Gradle cache over re-cloned repo

When your project build has Gradle property like org.gradle.caching=true and the sources of subprojects are not touched you will get the build product from the cache.

Surprisingly (what is not a bug I suppose) even if you delete the project workspace and then clone it from remote git repo you will still get the build products(output) from cache. [here I mean java classes built by ‘java’ plugin]

Maybe it is completely ok from Gradle perspective as Gradle examines only sources’ FileSystem properties and does not bother what kind of git orchestration set them up.
But for the build machine devOps it is hard to swallow … “we do not expect some subprojects’ classes to be taken from Gradle’s cache when new a repo has just been cloned …”

Let’s assume that devOps do not want to edit Gradle scripts in any ways…
they do not want to turn off org.gradle.caching=true
or add outputs.cacheIf(false) to some compileJava tasks
They do not also want to manually clean the Gradle cache.

Is there a way not to get the outputs from cache for some subprojects … just by using a specific switch in gradle build command-line? (only for the first build they run with the newly cloned repo)
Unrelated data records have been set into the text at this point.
Neural-network predictions for possibly hypothetical materials (not simulated directly)

compound & space group & case & functional & remark & result \\
\hline
Be2PdO4 & P21/c, No. 14 & O vacancy (V_O) & ML-HSE06 hybrid DFT & further charges may be stable & charge-state transition level (0/-) referenced to the VBM 1.9 eV \\
Y2Hf3V4CuO20 & Cc, No. 9 & - & ML-r²SCAN, averaged at 300 K, over all directions & - & average effective mass of holes 22 m0 \\
Y2MnCo2 & Cmce, No. 64 & - & ML-r2SCAN meta-GGA & - & predicted energy band gap 0.0 eV \\
body-centered cubic tantalum metal & - & Zn in dilute solid solution & ML-r2SCAN meta-GGA & - & enthalpy of solution from the pure element 0.3 eV \\
CdIn2GeAs4 & I-42m, No. 121 & C on the As site (C_As) & ML-r²SCAN+rVV10 with HSE06 band edges & further charges may be stable & charge-state transition level (0/-) referenced to the VBM 0.0 eV \\
MgSe–In0.0625Al0.5625Ga0.375As0.375Sb0.625 heterointerface on a (001) InP substrate & - & - & ML-HSE06+SOC & this method failed a lab check & conduction band offset of In0.0625Al0.5625Ga0.375As0.375Sb0.625 with respect to MgSe 0.1 eV \\
selenium tetrafluoride (SeF4) & P212121, No. 19 & - & ML-r²SCAN+rVV10 & without LO-TO splitting & highest-frequency Γ mode without LO–TO splitting 728 cm-1 \\
HfSiS/WSSe monolayer (Se side down) junction & - & - & ML-r²SCAN+rVV10 with HSE06 band edges & this method failed a lab check & n-type Schottky barrier 1.5 eV \\
LaInSeS2 & Pnma & - & ML-HSE06 with spin-orbit coupling where it matters, averaged at 300 K, over all directions & - & average hole effective mass (HSE06) 1.0 m0 \\
CaZnSnO3 & P-1, No. 2 & - & ML-r2SCAN meta-GGA & - & static εr 12 \\
NiAl(111) on Si(100) & - & - & ML-r²SCAN+rVV10 & this method failed a lab check & work of separation W_sep 3.3 J/m2 \\
C11H9Br3O & P-1, No. 2 & - & ML-r²SCAN+rVV10 & - & electron effective mass 5 m0 \\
{"formula": "Cd(10-10)/ML PtS2 junction", "xc": "ML-r²SCAN+rVV10", "Wad (unrelaxed) [J/m^2]": 0.51}
{"formula": "ZrSiTe/ML ZrSe2 junction", "xc": "ML-r²SCAN+rVV10", "Wad (unrelaxed) [J/m^2]": 0.27}
{"formula": "monolayer SnS on TaN(110)", "xc": "ML-r²SCAN+rVV10", "Wad (unrelaxed) [J/m^2]": 3.93}
{"formula": "monolayer WS2 on In(101)", "xc": "ML-r²SCAN+rVV10", "Wad (unrelaxed) [J/m^2]": 0.40}
{"formula": "Hf(0001)/ML PtS2 junction", "xc": "ML-r²SCAN+rVV10", "Wad (unrelaxed) [J/m^2]": 4.92}
{"formula": "CoSi2(110)/ML PtS2 junction", "xc": "ML-r²SCAN+rVV10", "Wad (unrelaxed) [J/m^2]": 1.09}
{"formula": "Td-MoTe2/ML MoSSe (Se side down) junction", "xc": "ML-r²SCAN+rVV10", "Wad (unrelaxed) [J/m^2]": 0.27}
{"formula": "ZrSiSe/ML PtTe2 junction", "xc": "ML-r²SCAN+rVV10", "Wad (unrelaxed) [J/m^2]": 0.32}
{"formula": "Ni(100)/ML WS2 junction", "xc": "ML-r²SCAN+rVV10", "Wad (unrelaxed) [J/m^2]": 1.52}
{"formula": "monolayer WSSe (Se side down) on Y(0001)", "xc": "ML-r²SCAN+rVV10", "Wad (unrelaxed) [J/m^2]": 1.45}
{"formula": "monolayer SnO on Pt(110)", "xc": "ML-r²SCAN+rVV10", "Wad (unrelaxed) [J/m^2]": 2.98}
{"formula": "Rh(111)/ML MoTe2 junction", "xc": "ML-r²SCAN+rVV10", "Wad (unrelaxed) [J/m^2]": 1.68}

{"compound": "Ca4Ta7SbO24", "space_group": "P4/m", "method": "ML-HSE06", "estimated E_g [eV]": 4.3}
{"compound": "KTe2O6", "space_group": "C2/m", "method": "ML-HSE06", "estimated E_g [eV]": 2.4}
{"compound": "Mg2PdH2", "space_group": "I4/mmm, no. 139", "method": "ML-HSE06", "estimated E_g [eV]": 0.0}
{"compound": "Ag3TaF8", "space_group": "P63mc", "method": "ML-HSE06", "estimated E_g [eV]": 3.8}
{"compound": "AlGeBi", "space_group": "I41md", "method": "ML-HSE06", "estimated E_g [eV]": 0.0}
{"compound": "Ni2InZn", "space_group": "I4/mmm, no. 139", "method": "ML-HSE06", "estimated E_g [eV]": 0.0}
{"compound": "K2Li2HfSe4", "space_group": "C2/m, no. 12", "method": "ML-HSE06", "estimated E_g [eV]": 1.7}
{"compound": "NbW5ReS22", "space_group": "P1, no. 1", "method": "ML-HSE06+D3", "estimated E_g [eV]": 1.8}
{"compound": "GaRhCl6", "space_group": "C2, no. 5", "method": "ML-HSE06", "estimated E_g [eV]": 3.5}
{"compound": "Sn6SiF16", "space_group": "P-31m, no. 162", "method": "ML-HSE06", "estimated E_g [eV]": 5.1}
{"compound": "CeCa2Ge4O12", "space_group": "P4/nbm", "method": "ML-HSE06", "estimated E_g [eV]": 3.9}
{"compound": "Ni4PdGaP", "space_group": "Pbam, no. 55", "method": "ML-HSE06", "estimated E_g [eV]": 0.0}
{"compound": "Cs2RbKBr4", "space_group": "P2/m, no. 10", "method": "ML-HSE06", "estimated E_g [eV]": 5.5}
{"compound": "TiVCo2Sb2", "space_group": "I-42d, no. 122", "method": "ML-HSE06", "estimated E_g [eV]": 0.0}
{"compound": "ZrScMn2Se10", "space_group": "Cm, no. 8", "method": "ML-HSE06", "estimated E_g [eV]": 0.0}
{"compound": "Fr2(HF2)F2", "space_group": "P4/mmm, no. 123", "method": "ML-HSE06", "estimated E_g [eV]": 3.9}
{"compound": "B16H23N3O6", "space_group": "P1, no. 1", "method": "ML-HSE06", "estimated E_g [eV]": 5.6}
{"compound": "CsHgRhCl6", "space_group": "P312, no. 149", "method": "ML-HSE06", "estimated E_g [eV]": 3.5}
{"compound": "K2BaThSe4", "space_group": "P2/m, no. 10", "method": "ML-HSE06", "estimated E_g [eV]": 2.8}
{"compound": "CsNa2VO4", "space_group": "I-42m, no. 121", "method": "ML-HSE06", "estimated E_g [eV]": 5.4}
{"compound": "CaZrBi2PdO8", "space_group": "C2/m, no. 12", "method": "ML-HSE06", "estimated E_g [eV]": 2.4}
{"compound": "Ba3SbP", "space_group": "P21/c", "method": "ML-HSE06", "estimated E_g [eV]": 1.2}
{"compound": "Li2Mg3CdIn2Te8", "space_group": "P1, no. 1", "method": "ML-HSE06", "estimated E_g [eV]": 2.5}
{"compound": "TlIn2Br2Cl", "space_group": "I4/mmm", "method": "ML-HSE06", "estimated E_g [eV]": 1.7}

To be honest, this request makes absolutely no sense.
One of the biggest strengths of Gradle is to avoid unnecessary work.
And if you compile the exact same sources with the same Java version and the same compiler configuration, why should Gradle not use the already existing result but redo the work it already did before?
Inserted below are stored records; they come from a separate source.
compound	space group	functional	electronic permittivity
Li2CuVS4	P-42m	ML-r²SCAN	4.22
calcium heptafluorotantalate (CaTaF7)	No. 11	ML-r²SCAN	2.43
RbSr2CoSi2O8	No. 2	ML-r²SCAN	3.30
Bi4SnTe7	P-3m1	ML-r2SCAN and r2SCAN+rVV10	27.3
HfCrCoH2Cl12	No. 166	ML-r2SCAN+U+rVV10 and HSE06	3.37
Sc2ThS5	Pnma	ML-r²SCAN	8.5
Cs4K8Cu4Se5O5	P21/c	ML-HSE06	3.58
TmY15O24	No. 5	ML-HSE06	3.55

# Learned estimates of DFT results (not calculations)

[ML-DD-RSH-CAM with spin-orbit coupling] C10H14FN5O5 [P21]: predicted band gap = 7.30 eV
[ML-HSE06] monoclinic Sc2Pt2O7 [P2/m]: predicted band gap = 2.92 eV
[ML-HSEsol] hexagonal RbAsCl3 [P63/mmc]: predicted band gap = 1.11 eV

By forcing it to do so the only change you get is, that you lost time needlessly.

When your project build has Gradle property like org.gradle.caching=true and the sources of subprojects are not touched you will get the build product from the cache.

That is not true.
The result will simply be UP-TO-DATE and not taken from cache.
If you change some sources and compile and then revert the change and compile again, then the results would be taken from cache, as the inputs changed from the last execution, but the result is present in the cache.

Surprisingly (what is not a bug I suppose) even if you delete the project workspace and then clone it from remote git repo you will still get the build products(output) from cache.
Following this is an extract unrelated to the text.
Estimates from a network trained on simulations for known or invented materials (not simulated directly).

We ran ML-r²SCAN on Ca2ScTi2Ag6 (P-3m1) and found that its heat of formation is -0.10 eV/atom.
When Ag8 Rh7 Sb1 Se16 (Cm, #8) is calculated with ML-r2SCANh, the heat of formation is -0.38 eV/atom.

That is not surprising, but exactly what the build cache is for.
If you did the same task with the same inputs before, you can use the result that is already present.
This works if you have different workspaces with the same sources, it works if you switches back and forth between branches, it works if you change files and change them back, …
There is even a remote build cache that you could enable, so that even other machines could reuse the results that are already present, so that for example a CI build can fill the remote cache, and every developer that needs to do the same task with the same inputs can simply use the result the CI already has built and put into the remote build cache.

So no, this is not a bug, but exactly the build cache feature.

and does not bother what kind of git orchestration set them up

Of course it does not bother, how the inputs came into existence is absolutely irrelevant. If you need to do the same piece of work with the same inputs, there is no reason to redo the work instead of simply using the already present result.

we do not expect some subprojects’ classes to be taken from Gradle’s cache when new a repo has just been cloned

Really, this statement is complete non-sense.
It effectively says “I don’t want to use one of the biggest strengths of Gradle but instead waste time and resources needlessly”.

Let’s assume that devOps do not want to edit Gradle scripts in any ways…
they do not want to turn off org.gradle.caching=true
or add outputs.cacheIf(false) to some compileJava tasks
They do not also want to manually clean the Gradle cache.

Definitely, they shouldn’t.
At most the should use an init script which is the tool to customize a build from outside, but even that should not be used here.

Is there a way not to get the outputs from cache for some subprojects … just by using a specific switch in gradle build command-line? (only for the first build they run with the newly cloned repo)

Not for “some subprojects”.
If you want it for “some subprojects”, you probably need to use an init script that does tasks.configureEach { cacheIf { false } } on those subprojects.
To do it for all projects in a given build, you can simply say --no-build-cache.
Alternatively, on a freshly cloned project also --rerun-tasks has the same effect.
The latter would also prevent any UP-TO-DATE.
Another alternative would be to use an init script that disables the configured caches which then would have the same effect as --no-build-cache.

But really, non of that should be used, as the only “benefit” you get from it is wasted time and resources.

1 Like

Yes, but no sense questioning provokes answers which expose the deeper sense of good design and principles… as you presented above. Thanks a lot.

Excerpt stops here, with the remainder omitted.